Once upon a time, looking like an environmentalist pretty much meant looking like a patchouli-smelling hippie. Not so anymore. The ideals of the environmental community have changed, and though you can still find a few hardcore, hemp-raising, off-the-grid types who preach a back-to-nature gospel, much of the focus now is on integrating sustainable goods and practices into everyday modern life. Hence: biodegradable dish soap that smells like lavender and lemongrass, botanical nail polish, and organic wine, to be drunk in recycled-glass goblets. The lifestyle focus extends to fashion. A new generation of designers is emerging, and they are committed to making eco-conscious dressing the ne plus ultra of cool. As Barneys Fashion Director Julie Gilhart told WWD, announcing the department store’s new Barneys Green initiative: “This isn’t a trend. A trend is something that dies. This is a movement.”
Barneys deserves props for its Green project: Gilhart has done her research, looking into long-range sourcing issues and thinking hard about how her customers can be cajoled into sustainable shopping. Together with her partner on the project, Loomstate’s Scott Hahn, Gilhart appears to have arrived at the conclusion, which I believe to be correct, that you get people to buy sustainable clothes by making accessible clothes that just happen to be sustainable. The price points are high, but this is Barneys; people don’t shop there because they’re looking for bargains. And with designer Rogan Gregory on board, the sustainable sportswear basics hitting Barneys shelves this month come with instant style credibility attached.

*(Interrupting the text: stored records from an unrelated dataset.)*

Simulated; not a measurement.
{"formula": "BaBePH", "space_group": "P3m1", "property": "relaxed structure and formation energy", "method": {"name": "r²SCAN", "program": "dft", "known_error": "On compounds other than oxides and halides in our tests, it missed measured formation enthalpies by 0.06 eV per atom and volumes by 1.6% on average. Its competing phases and elements may have used any of our builds. Put on one zero, their energies agreed within 0.13 meV per atom in nine of ten, but about one magnetic run in fifty ended in another state."}, "notes": ["A learned potential took the relaxation's first steps, and DFT finished it. No distortion of lower symmetry was looked for, except any that an order of spins or orbitals brings, so the crystal may be unstable against one.", "The hull is built from a list of measured and predicted phases of these elements, in the same method. Most of those were relaxed by a learned potential and then loosely by DFT, which in a few left the potential's cell as it was.", "The formation energy leaves out zero-point energy, which matters with so much hydrogen.", "The formation energy is relative to bcc Ba, hcp Be, black P (measured enthalpies usually start from red P or else from white P, which lies higher) and H₂ molecules.", "Our list of phases has no other structure of this formula, so none was compared.", "The gap in r²SCAN is typically 20 to 30% too narrow, by our tests."], "structure": {"cell": {"a": 4.021, "c": 4.975}, "sites": [["Ba", "1a", 0, 0, 0], ["Be", "1b", "1/3", "2/3", 0.4498], ["P", "1c", "2/3", "1/3", 0.5261], ["H", "1b", "1/3", "2/3", 0.1585]], "relaxed_in": "r²SCAN", "before_relaxation": {"source": "a calculated one, made by putting other elements into a structure from the Materials Project or the Crystallography Open Database and relaxing it with the learned potential PET-OMat", "space_group": "P3m1", "cell": {"a": 4.038, "c": 4.964}, "sites": [["Ba", "1a", 0, 0, 0], ["Be", "1b", "1/3", "2/3", 0.4534], ["P", "1c", "2/3", "1/3", 0.5269], ["H", "1b", "1/3", "2/3", 0.1606]]}}, "values": {"formation_energy_eV_per_atom": -0.808, "energy_above_hull_meV_per_atom": 0, "cohesive_energy_eV_per_atom": 3.7, "band_gap_eV": 1.74, "gap_is_direct": false, "least_direct_gap_eV": 2.39, "density_g_per_cm3": 4.25, "volume_Å3_per_atom": 17.42, "magnetic_order": "none", "dimensions_of_bonding": 3, "is_polar": true, "nearest_neighbours_Å": {"Be–H": 1.45, "Be–P": 2.35, "Ba–H": 2.45}, "neighbours": {"Ba": "3 H at 2.45 Å, 3 Be at 3.22 Å and 3 P at 3.31 Å [3 more P at 3.50 Å]", "Be": "1 H at 1.45 Å and 3 P at 2.35 Å [BeHP₃, with angles of 99 and 117°]", "P": "3 Be at 2.35 Å and 3 Ba at 3.31 Å", "H": "1 Be at 1.45 Å and 3 Ba at 2.45 Å"}, "lowest_mixture_of_other_formulas": [{"formula": "BaBeH4", "space_group": "Pnma", "share_of_atoms": 0.375, "formation_energy_eV_per_atom": -0.528, "structure_is_by_analogy": true}, {"formula": "Ba2BeP2", "space_group": "Ibam", "share_of_atoms": 0.312, "formation_energy_eV_per_atom": -1.064, "structure_is_from": "our own calculations"}, {"formula": "BaBe2P2", "space_group": "I4/mmm", "share_of_atoms": 0.312, "formation_energy_eV_per_atom": -0.861, "structure_is_by_analogy": true}], "energy_above_that_mixture_meV_per_atom": -8}, "notes_on_the_results": {"notes": ["Through its 3 P and 3 H, Ba shares edges with 6 Ba and 3 Be, and corners with 6 Be. Through its 3 P and 1 H, Be shares edges with 3 Ba, and corners with 6 Ba and 6 Be (Be–P–Be 117°).", "The relaxed crystal is itself among the listed phases, one from our own calculations.", "No moments survive from a start with parallel spins.", "The band gap is indirect, from a point near k = (0.02, 0.01, 0.5) to M. The least direct gap lies at a point near k = (0.4, 0, 0.11). Here k is in the reciprocal axes of the conventional cell."]}, "run_times": {"relaxation_and_ground_state": ["r²SCAN single point, 2 runs (4 atoms): 4 s (486 k-points) and 5 s (144 k-points, spin-polarised) on 4 vCPUs (AMD EPYC).", "r²SCAN relaxation (4 atoms, 144 k-points, 5 steps): 4 s on 4 vCPUs (AMD EPYC).", "r²SCAN single point with band energies, 3 runs (4 atoms, 144 k-points): from 4 s (bands at 126 k-points) to 4 s (bands at 42 k-points) on 4 vCPUs (AMD EPYC), summing to 12 s.", "Together these used 1.7 vCPU-minutes."]}}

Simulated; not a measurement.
{"fragment": "IrO(CH2CHCH2)", "formula": "IrC3H5O", "face": "Ir(111)", "about": "Part of a network of reactions for the thermal atomic layer deposition of Ir on itself. The slab was cut from the crystal at rev-vdW-DF2's lattice (a = 3.859 Å), and is 11.1 Å thick, with its lowest 67% of atoms held. In rev-vdW-DF2's tests of this slab with Cl, CO and an adatom, a finer k-mesh than the energies' moved an energy of adsorption by up to 0.02 eV (1.0%), a wider cell (where the site was the same) by 0.05 eV (2.3%), and more held layers by 0.06 eV (2.9%), where the percentages are of those energies' mean size.", "method": "Plane-wave PAW DFT. rev-vdW-DF2 made the structures and vibrations, from starts that learned potentials proposed, and r²SCAN+rVV10, optB88-vdW and RPBE are single points on those structures. optB88-vdW is close kin to rev-vdW-DF2, so their agreement shows little, and RPBE has no dispersion, so it binds large fragments too weakly. A star marks what is adsorbed. Each fragment is alone in its cell on a clean face, where a film that grows is crowded and rough. Energies are electronic, with no zero-point energy unless they say so. The slab is Ir96, with its lowest 64 atoms held, in a cell of 1.03 nm² by 30 Å, with a dipole correction. Its k-mesh is 2×2 shifted for structures and 3×3 shifted for energies, which are extrapolated from a Gaussian smearing of 0.2 eV. Each energy had a search for lower electronic states. rev-vdW-DF2's also tested for a magnet, and the other methods have spin only where it found one. Free molecules and solids were relaxed in rev-vdW-DF2 too, in cells and meshes of their own, and each method has one cutoff for them and the slab. Atoms count as bonded within 1.22 times the sum of their covalent radii plus 0.1 Å, and hollows of different stacking aren't told apart.", "search": "The learned potential PET-MAD relaxed 112 starts, which were made by docking it at random sites. It then tried 96 changes to the lowest. Another learned potential relaxed 144 more starts. DFT relaxed 6 of the proposed structures.", "known_errors": ["Against 9 binding energies of H, O and small molecules on Ru, Rh and Ir, derived from measurements, the mean absolute error was 0.33 eV (29% of the mean size) in rev-vdW-DF2, 0.49 (43%) in r²SCAN+rVV10, 0.33 (29%) in optB88-vdW and 0.29 (25%) in RPBE. In rev-vdW-DF2, all of them were too strong. RPBE's error is mostly that of NH₃ and two alkanes, which it binds too weakly or not at all. In rev-vdW-DF2, 7 differences between them of over 0.2 eV (0.61 on average) were 25% off, and 100% had the right sign. So rev-vdW-DF2 missed our pass mark (0.2 eV and 25%, with differences under 50% off and 85% right in sign). Trends between faces are barely tested. No measured case had a halogen, a precursor or a large ligand, or was on Mo or a compound.", "In all 26 whole reactions that were checked against tabulated enthalpies (of metal halides, carbonyls and RuO₄), all four methods put the way from the gaseous precursor to the film too far uphill, by a mean 1.6 to 1.9 eV a molecule (47% to 57% of the mean size). Their spread doesn't show this error, and how it's shared among the steps is unknown.", "A random 75 early fragments were searched again, about three times as hard and from another seed. In rev-vdW-DF2 that found a state over 0.1 eV lower (3% of a mean formation energy) in 6 of them, by at most 0.8 eV. The larger ones among them had had about 50 to 65 starts on PET-MAD, where later ones have 112."], "first_starts_that_became_something_else_on_PET-MAD": {"IrHO(CH2CHCH)*": 2, "Ir(CH2CHCH2)* + O*": 1}, "formation_energy_eV": {"reaction": "Ir(solid) + 3 CH4(g) + H2O(g) → IrO(CH2CHCH2)* + 4.5 H2(g)", "rev-vdW-DF2": 3.5, "r²SCAN+rVV10": 3.74, "optB88-vdW": 3.38, "RPBE": 4.73, "range": "1.35 eV, 35% of their mean size (0.36 eV without RPBE)", "signs": "agree"}, "in_rev-vdW-DF2": {"bonded": "Ir to 3 Ir; C to 1 Ir (×2)", "bonds_to_the_slab_Å": {"Ir1–Ir(s)": [2.46, 2.49, 2.99], "C2–Ir(s)": [2.13], "C5–Ir(s)": [2.17]}, "own_bonds_Å": {"C2–C5": 1.5, "Ir1–C7": 2.08, "C5–C7": 1.49, "Ir1–O10": 1.73}, "bader_charge_e": -0.09, "bader_charges_e": {"Ir1": 0.68, "C2": -0.11, "C5": -0.07, "C7": -0.12, "O10": -0.64}, "work_function_eV": {"clean": 5.75, "with_it": 5.38}, "d_band_centre_of_the_bonded_atoms_when_clean_eV": -2.13, "largest_move_of_a_slab_atom_Å": 0.16, "wavenumbers_cm-1": "55 81 88 130 138 149 156 238 345 422 501 588 685 726 884 908 954 989 1037 1079 1090 1164 1298 1376 1390 2904 2945 2955 2977 3014", "poses_and_their_eV_above_it_on_the_structures_mesh": [["Ir to 3 Ir; C to 1 Ir (×2)", 0.0], ["Ir to 3 Ir; C to 1 Ir; O to 1 Ir", 0.07], ["Ir to 4 Ir; C to 1 Ir (×2); O to 1 Ir", 0.09], ["Ir to 3 Ir; C to 1 Ir (×2)", 0.12], ["Ir to 3 Ir; O to 2 Ir", 0.14], ["Ir to 3 Ir; O to 1 Ir", 0.23]], "structure_Å": "Ir1 0.00 0.00 2.06; C2 -1.04 4.17 2.17; H3 -0.60 5.07 2.62; H4 -2.04 3.98 2.58; C5 -0.14 2.97 2.22; H6 0.89 3.24 2.49; C7 -0.62 1.77 2.96; H8 -0.17 1.68 3.97; H9 -1.72 1.72 3.02; O10 0.10 -1.18 3.31; Ir(s) 1.48 -0.09 0.06; Ir(s) 0.04 2.31 0.16; Ir(s) -1.43 -0.09 0.06; Ir(s) -1.32 4.65 0.11"}, "run_times": ["a search for a fragment's poses with the learned potential PET-MAD (106 atoms): 1,056 s on 16 vCPUs (AMD EPYC).", "relaxations with a learned potential, and not DFT (106 atoms): 23 s on one shared H100.", "rev-vdW-DF2 relaxation of a slab, 7 runs (96 to 106 atoms): 58 to 521 s each on 16 vCPUs (AMD EPYC).", "rev-vdW-DF2 single point on a slab, with a search for lower electronic states, 4 runs (96 to 106 atoms): 37 to 746 s each on 16 vCPUs (AMD EPYC).", "r²SCAN+rVV10 single point on a slab, with a search for lower electronic states, 2 runs (96 to 106 atoms): 276 to 361 s each on 16 vCPUs (AMD EPYC).", "optB88-vdW single point on a slab, with a search for lower electronic states, 2 runs (96 to 106 atoms): 70 to 144 s each on 16 vCPUs (AMD EPYC).", "RPBE single point on a slab, with a search for lower electronic states, 2 runs (96 to 106 atoms): 52 to 114 s each on 16 vCPUs (AMD EPYC).", "rev-vdW-DF2 force constants of an adsorbate by finite differences in the DFT code, 2 runs (106 atoms): 1,137 to 1,281 s each on 16 vCPUs (AMD EPYC)."]}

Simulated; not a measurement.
{"formula": "Fe5O3F7", "space_group": "C2", "property": "refractive index and optical absorption", "method": {"name": "r²SCAN+U by independent particles, moved to HSE06's gap, without excitons, local fields, phonons or spin–orbit coupling", "program": "dft", "known_error": "We have no test on magnets, and in our tests on 54 other crystals with direct gaps over 1.2 eV, it missed the refractive index measured below the gap by 3% on average."}, "notes": ["In a magnet one shift for all transitions is crude, and those within an ion's own shell, which colour many such crystals, are missing.", "The onsets share the error of HSE06's gap. In our tests on 44 magnetic insulators of 3d metals, HSE06 missed the measured gap, mostly an edge of absorption, by 0.7 eV on average, and was usually too wide.", "Coordinates of k are in the reciprocal axes of the conventional cell.", "The remaining notes are on the crystal's structure and ground state.", "In our tests on five chlorides and bromides, the gap in r²SCAN with a U was up to 1.5 eV too narrow. We have tested no fluoride, whose gap may be several eV too narrow.", "r²SCAN+U can choose the wrong magnetic order, or give one to a crystal that really has none."], "caution": "Some of these results are doubtful; see the notes after them.", "structure": {"cell": {"a": 6.592, "b": 6.731, "c": 15.509, "beta": 90.25}, "sites": [["Fe", "2a", 0, 0, 0], ["Fe", "2b", 0, 0.526, 0.5], ["Fe", "4c", 0.0014, 0.0028, 0.8005], ["Fe", "4c", 0.0011, 0.976, 0.394], ["Fe", "4c", 0.0358, 0.5087, 0.6937], ["Fe", "4c", 0.0366, 0.4998, 0.1014], ["O", "4c", 0.0061, 0.6874, 0.5999], ["O", "4c", 0.173, 0.0008, 0.9007], ["O", "4c", 0.1889, 1.0003, 0.2901], ["F", "2a", 0, 0.2955, 0], ["F", "2a", 0, 0.7048, 0], ["F", "4c", 0.0048, 0.3015, 0.7941], ["F", "4c", 0.0045, 0.7014, 0.7955], ["F", "4c", 0.0073, 0.2972, 0.5993], ["F", "4c", 0.203, 0.9912, 0.501], ["F", "4c", 0.2148, 0.001, 0.0991], ["F", "4c", 0.2204, 0.9984, 0.71]], "relaxed_in": "r²SCAN+U (U = 2.5 eV on Fe)", "starting_structure": "a calculated one from the Materials Project"}, "values": {"refractive_index_at_long_wavelengths": 1.92, "electronic_permittivity": 3.7, "refractive_index_at_589_nm": 2.0, "refractive_index_at_589_nm_by_polarisation": {"along b": 1.87, "at 43° from c": 1.99, "at 43° from a": 2.12}, "birefringence_at_long_wavelengths": 0.272, "birefringence_at_589_nm": 0.252, "abbe_number": null, "onset_of_direct_absorption_at_1_per_μm_eV": 1.51, "onset_above_band_gap_eV": 0.11, "onset_of_direct_absorption_at_10_per_μm_eV": 3.02, "direct_absorption_at_589_nm_per_μm": 0.88, "efficiency_of_an_ideal_solar_cell_0.5_μm_thick_by_direct_absorption_percent": 18.2}, "ground_state": {"method": "r²SCAN+U", "program": "dft", "energy_above_hull_meV_per_atom": 43, "magnetic_order": "ferrimagnetic"}, "notes_on_the_results": {"notes": ["Every transition is moved up by 0.53 eV, which makes the least direct gap 1.41 eV, as in HSE06. That is also its band gap, to within 0.02 eV.", "The transition across r²SCAN+U's least direct gap, at the zone-boundary point k = (0, 1, 0), is forbidden or nearly so: its Kane energy 2|p|²/m is under 0.01 eV. No transition at that point up to 3.0 eV higher has a mean Kane energy of 1 eV.", "Some polarisation reaches 1 per μm at 1.49 eV, but from 2.25 to 2.83 eV none does, and only at 2.93 eV do they all. The first polarisation lies at 3° from c and the last along a, 85° apart. In between, the strongest absorption falls back to 0.01 per μm, at 2.59 eV.", "Up to 8 eV, the mean ε₂, smoothed by 0.1 eV, has peaks of 0.83 at 1.7 eV, 2.7 at 3.5 eV and 2.3 at 6.8 eV.", "Light of 589 nm lies above the direct gap, so the index there is the real part of a complex one, which we haven't tested and which can change fast with the wavelength. The mean index rises by 0.1979 from 656 to 486 nm, for an Abbe number of 5.0, which doesn't count, since the crystal absorbs at or near those wavelengths.", "Sunlight (AM1.5G) offers 32.7 mA/cm² above the band gap of 1.40 eV, of which a film 500 nm thick on a mirror, with no reflection at its front, absorbs 18.1. With only the radiative loss of a perfect absorber with that gap, a film's efficiency would be 18.2%.", "A weaker band lies below the main absorption, and the onset at 1 per μm may be either's."]}, "run_times": {"this_property": ["HSE06 single point with band energies (30 atoms, 30 k-points, bands at 4 k-points, spin-polarised): 3.4 min on 16 vCPUs (AMD EPYC).", "r²SCAN+U single point with independent-particle optics (30 atoms, 120 k-points, 60-point k-mesh for the optics, 277 bands, k·p interpolation between the k-points, spin-polarised): 5.5 min on 16 vCPUs (Intel Xeon).", "r²SCAN+U single point with independent-particle optics (30 atoms, 120 k-points, 1 k-point for the optics, 88 empty bands, spin-polarised): 2.6 min on 16 vCPUs (AMD EPYC).", "Together these used 3.1 vCPU-hours."]}}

Los Angeles designer Linda Loudermilk has taken a different tack, investing heavily in research into state-of-the-art sustainable fabrics, production methods and business practices, and then aiming squarely at the tippy-top of the red carpet market. There’s an argument to be made for this strategy – no can deny the importance of getting the tabs and fash rags’ favorite influencers on board – and Loudermilk has helped to push the luxury conversation forward. But only heavyweights like Marc Jacobs or Karl Lagerfeld have the ability to move markets, and if a big change is going to come, it’s got to come from below. Which is why Wal-Mart’s new green program is probably the most important one, long-term: The $10 organic jeans from Chaus aren’t necessarily firestarters from a fashion perspective, and sustainability-wise, they aren’t perfect, but those jeans could change the way millions of people think about eco-conscious clothes, and make them all the more likely to take notice of the green apparel coming to market courtesy of Nike, Patagonia and Levi’s.
The most encouraging trend, however, is in some ways the smallest. The world over, petite, independent, sustainable fashion boutiques are opening up, and nurturing the loose coalition of eco-conscious young designers whose wares stock the store shelves. Ekovaruhuset recently moved into the hipster village of New York’s Lower East Side, only a few blocks down from likeminded lifestyle shop Kaight. Between the two stores, a stylish girl could go a long way toward filling up her summer closet, guilt-free. There’s a sister Ekovaruhuset store in Stockholm, where a lot of the energy is in green fashion these days; owner Joanna Hofring is one of the designers leading the charge on sustainable style, alongside peers Vond, Burfitt and Camilla Norrback. What’s revolutionary about the Stockholm designers is the nonchalance with which they approach their environmentalist mission, assuming sustainability as a premise and then designing collections according to their own, unrelated inspirations. What we’re seeing is a generational shift.
The Stockhold mindset is drifting over to America. Far from the klieg lights of New York or L.A., Portland’s Anna Cohen is designing some covetable looks for her eponymous line. Incorporating cutting-edge fabrics made from soy and bamboo, Cohen’s line is tailored, hip, and bookishly sexy; her collections are made up of the kinds of clothes you’d want to wear anyway. She lets style speak for itself. Cohen is still on the margins of the fashion scene, but more and more young designers are adopting her stealth-green method. Now it’s up to us.